The scene is actually a collage of hundreds of high rises, apartment buildings and factories from cities across China. Steely skyscrapers dominate the landscape, with scaffolding and cranes taking the place of elegant bamboo and gnarly pine trees. For Yongliang, it’s a dystopian vision of China’s future. “This is the artificial yet realistic world we live in,” he says. “[Industrial features] are actually replacing the natural features in our lives.”
The image is an exaggerated metaphor for China’s rapid urbanization. The country’s built hundreds of new cities in the past 30 years and now has the largest construction market in the world, the sector accounting for about a quarter of China's economy. In 2014, China built more skyscrapers than any other country and in 2015 completed Shanghai Tower, the second tallest skyscraper in the world.
Yongliang grew up in Shanghai in the 1980s, and witnessed the construction boom firsthand. Yet he also developed a deep love of nature, studying traditional Chinese landscape painting at a young age. Yongliang was particularly inspired by the Song Dynasty painters and their idyllic depiction of rivers, trees and ethereal mountains drifting into the distance. This passion later fueled his art and in 2005, Yongliang began experimenting with photography to make sense of his changing environment.

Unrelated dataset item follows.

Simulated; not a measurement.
{"formula": "V2FeNi", "space_group": "P4/mmm", "property": "relaxed structure and formation energy", "method": {"name": "r²SCAN", "program": "dft", "known_error": "On magnetic metals in our tests, it missed measured formation enthalpies by 0.08 eV per atom and volumes by 2% on average. Its competing phases and elements may have used any of our builds. Put on one zero, their energies agreed within 0.13 meV per atom in nine of ten, but about one magnetic run in fifty ended in another state."}, "notes": ["A learned potential took the relaxation's first steps, and DFT finished it. No distortion of lower symmetry was looked for, except any that an order of spins or orbitals brings, so the crystal may be unstable against one.", "The hull is built from a list of measured and predicted phases of these elements, in the same method. Most of those were relaxed by a learned potential and then loosely by DFT, which in a few left the potential's cell as it was.", "In our tests the cohesive energies of 22 transition metals missed by 0.4 eV per atom on average, and a compound carries its elements' errors in proportion.", "The states at the Fermi level are averaged over about 0.1 eV.", "The formation energy is relative to bcc V, ferromagnetic bcc Fe and ferromagnetic fcc Ni.", "Our list of phases has no other structure of this formula, so none was compared.", "r²SCAN puts the magnetic metals Cr, Fe and Co too low in energy beside many of their compounds, so one that has been made can seem unstable, most of all where that element is among its competing phases. In our tests, the formation energies of CoSb, Co₂P, Zr₂Co, HfCo₂, FeGe, FeSi and Cr₃Si lay about 0.1 to 0.2 eV per atom above measured ones, but those of Pt's alloys with Cr or Fe (CrPt₃, FePt, FePt₃ and Fe₃Pt) lay about as far below.", "r²SCAN can give a metal moments that are too large, or that the real one lacks, and can choose the wrong order."], "caution": "Some of these results are doubtful; see the notes after them.", "values": {"formation_energy_eV_per_atom": -0.049, "energy_above_hull_meV_per_atom": 119, "cohesive_energy_eV_per_atom": 4.71, "band_gap_eV": 0.0, "states_at_fermi_level_per_eV_per_atom": 1.01, "unenhanced_sommerfeld_coefficient_mJ_per_K2_per_mol_of_atoms": 2.38, "density_g_per_cm3": 7.21, "volume_Å3_per_atom": 12.46, "magnetic_order": "ferrimagnetic", "kind_of_order_is_decided_in_this_method": true, "net_moment_μB_per_formula_unit": 1.69, "dimensions_of_bonding": 3, "is_polar": false, "nearest_neighbours_Å": {"V–Fe": 2.53, "V–Ni": 2.53}, "neighbours": {"V": "4 Fe at 2.53 Å, 4 Ni at 2.53 Å and 6 V (4 at 2.87 and 2 at 3.02 Å)", "Fe": "8 V at 2.53 Å and 4 Ni at 2.87 Å", "Ni": "8 V at 2.53 Å and 4 Fe at 2.87 Å"}, "shortest_distances_of_other_pairs_Å": {"Fe–Fe": 3.02, "Ni–Ni": 3.02}, "lowest_mixture_of_other_formulas": [{"formula": "V3Ni2", "space_group": "P2/m", "share_of_atoms": 0.625, "formation_energy_eV_per_atom": -0.192, "structure_is_from": "the Materials Project"}, {"formula": "VFe2", "space_group": "I4/mmm", "share_of_atoms": 0.375, "formation_energy_eV_per_atom": -0.127, "structure_is_by_analogy": true}], "energy_above_that_mixture_meV_per_atom": 119}, "structure": {"cell": {"a": 4.065, "c": 3.017}, "sites": [["V", "2e", 0, 0.5, 0.5], ["Fe", "1a", 0, 0, 0], ["Ni", "1c", 0.5, 0.5, 0]], "relaxed_in": "r²SCAN", "before_relaxation": {"source": "a calculated one from the Alexandria database", "space_group": "P4/mmm", "cell": {"a": 3.691, "c": 3.481}, "sites": [["V", "2e", 0, 0.5, 0.5], ["Fe", "1a", 0, 0, 0], ["Ni", "1c", 0.5, 0.5, 0]]}}, "notes_on_the_results": {"notes": ["The crystal's relaxation moved far from the starting structure."]}, "run_times": {"relaxation_and_ground_state": ["The learned potential PET-OMat, first guess at the structure, which DFT may not use (4 atoms): 9 s on 4 vCPUs (AMD EPYC).", "r²SCAN single point, 5 runs (spin-polarised): from 33 s (8 atoms, 288 k-points, light settings) to 90 s (4 atoms, 768 k-points, light settings) on 4 vCPUs (Intel Xeon), summing to 4.3 min.", "r²SCAN relaxation, 2 runs (4 atoms, 784 k-points, spin-polarised): 14 s (3 steps) and 25 s (10 steps) on 4 vCPUs (Intel Xeon).", "r²SCAN relaxation, 4 runs (spin-polarised): from 12 s (8 atoms, 384 k-points, 4 steps) to 64 s (8 atoms, 8×8×8 k-mesh, 19 steps) on 16 vCPUs (Intel Xeon), summing to 2.4 min.", "r²SCAN single point, 19 runs (light settings): from 5 s (4 atoms, 576 k-points) to 67 s (8 atoms, 320 k-points, spin-polarised) on 4 vCPUs (Intel Xeon), summing to 6.0 min.", "r²SCAN single point (8 atoms, 10×10×10 k-mesh, spin-polarised): 52 s on 16 vCPUs (Intel Xeon).", "r²SCAN single point with band energies (4 atoms, 4,312 k-points, bands at 373 k-points, spin-polarised): 17 s on 16 vCPUs (Intel Xeon).", "Together these used 1.7 vCPU-hours."]}}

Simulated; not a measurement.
{"formula": "Sm2Pd2In", "space_group": "P4/mbm", "property": "optical response and colour of a metal", "method": {"name": "r²SCAN", "program": "our DFT code", "known_error": "In our tests on 21 metals, its reflectance near 633 nm missed the measured one by 4 percentage points in the median, but by 19 to 28 in copper, TiN and AuAl₂, and in an earlier test by 38 in VN."}, "notes": ["The spectrum is that of independent particles, without local fields or spin–orbit coupling. The free electrons' damping isn't calculated, but taken as 0.1 eV. The transitions between bands are smeared by 0.1 eV, and their lifetimes, which would smooth peaks and dips, are left out.", "A reflectance is a flat surface's at normal incidence, and the colour is that of its mirror reflection in daylight. They and ε are means over polarisations. The film is free-standing and has that mean ε, and the sunlight is AM1.5G. The sphere is far smaller than the wavelength, and a value for a range is a mean over photon energy.", "The 4f electrons of Sm are held in the core, so every transition from or to them is missing.", "The lowest plasmon is taken as the first energy at which ε₁ rises through zero with an ε₂ under 2, or under 5 if that zero is sharp. The strongest peak of energy loss can lie far higher. Over 8 eV ε₁ often grazes zero, so the plasmon can be many eV wide, and another zero could have counted. Its energy hasn't been tested against measurement.", "The remaining notes are on the crystal's structure and ground state.", "Sm is calculated as trivalent, with its 4f electrons held in the core, so their moment and levels are left out. Its PAW file is pslibrary's, regenerated with an added f projector that was set by agreement with VASP."], "caution": "The crystal's structure or ground state is in some doubt; see the notes after the results.", "structure": {"cell": {"a": 7.764, "c": 3.798}, "sites": [["Sm", "4g", 0.1756, 0.6756, 0], ["Pd", "4h", 0.3731, 0.8731, 0.5], ["In", "2b", 0, 0, 0.5]], "relaxed_in": "r²SCAN", "starting_structure": "a calculated one from the Materials Project"}, "values": {"unscreened_plasma_energy_of_free_electrons_eV": 3.8, "least_unscreened_plasma_energy_over_polarisations_eV": 3.61, "polarisation_of_plasmon_and_onset": "along c", "lowest_plasmon_eV": 10.76, "interband_onset_eV": null, "reflectance_percent": {"450 nm": 48, "550 nm": 46, "633 nm": 50, "650 nm": 50}, "permittivity_at_633_nm": {"ε1": -0.93, "ε2": 15}, "interband_ε2": {"0.5 eV": 73, "0.75 eV": 65, "1 eV": 37, "1.25 eV": 21, "1.5 eV": 16, "2 eV": 14, "3 eV": 13, "5 eV": 6.1}, "plasmonic_quality_−ε1/ε2_at_633_nm": 0.06, "colour_CIELAB": {"L*": 74, "a*": 2, "b*": -1, "C*": 2}, "sunlight_absorbed_by_an_opaque_piece_percent": 42, "daylight_through_a_10_nm_film_percent": 32, "width_of_hyperbolic_range_eV": 0.0, "absorption_of_a_small_sphere_in_water_um2_per_um3": {"400 to 700 nm": 18, "700 to 1350 nm": 6.8}, "mean_interband_ε2_from_800_to_2500_nm": 41}, "ground_state": {"method": "r²SCAN", "program": "our DFT code", "energy_above_hull_meV_per_atom": 0, "magnetic_order_without_4f_moments": "none"}, "notes_on_the_results": {"notes": ["The free electrons' plasma energy is 3.80 eV (3.6 across c and 4.1 along c). The plasmon is given for light polarised along c, where the crystal conducts best. That polarisation's ε₁ first rises through zero at 2.01 eV, but with an ε₂ of 9.3 that is too damped to count as a plasmon. The lowest zero that is sharp, or has little loss, is the plasmon at 10.76 eV.", "For light polarised along c, the ε₂ of the transitions between bands is already over 1 at 0.3 eV, the lowest energy that is looked at, so no onset is given. A clear window, in which it stays under 1 just above the plasmon, is looked for only where the plasmon lies under 5 eV.", "At 633 nm, depending on the polarisation, it reflects 52% across c and 44% along c, a contrast of 8 points.", "The absorption of a small sphere of it in water has no strong, clear peak between 0.5 and 5 eV, but rises to 80 μm² per μm³ by 5 eV. The sphere's plasmon needs ε₁ near −3.5 and a small ε₂.", "From 2.02 eV to 3.05 eV, ε₁ is negative for one polarisation and positive for another, and that is the widest of several such stretches. But to count as hyperbolic it has to be larger in size than ε₂ in both, and no such range is 0.05 eV wide. Within that stretch it comes nearest at 2.64 eV, where ε is −2.3 + 12i across c and 6.0 + 16i along c.", "The remaining notes are on the crystal's structure and ground state.", "Learned potentials relaxed some other structures of this formula and put them higher, and DFT didn't calculate them, so one may still be lower."]}, "run_times": {"this_property": ["Our DFT code, r²SCAN single point with independent-particle optics (10 atoms, 252 k-points, 105 empty bands): 48 min on 4 vCPUs (AMD EPYC)."]}}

He visits construction sites in Shanghai, Hong Kong and Taipei, taking black-and-white pictures of the equipment and buildings he encountered. Later, Yongliang organizes them into categories—cement, cables, telephone poles and more. After eleven years of shooting, his digital archive is more than two terabytes. He uses it to create sweeping landscapes, layering hundreds of images to build peaks and valleys evocative of the old master paintings.
It took Yongliang six months to complete From the New World in 2014, the final image a whopping 13 feet high by 26 feet wide. The photo has all the majesty and grandiosity of traditional Chinese landscapes. But far from creating a sense of calm, it’s strangely disconcerting. For Yongliang, it conveys exactly how he feels about China’s never-ending construction. “Traditional landscape painters used to paint nature scenes to express their inner world,” he says. “I follow them, however, our nature scenes are quite different from the ancient ones.”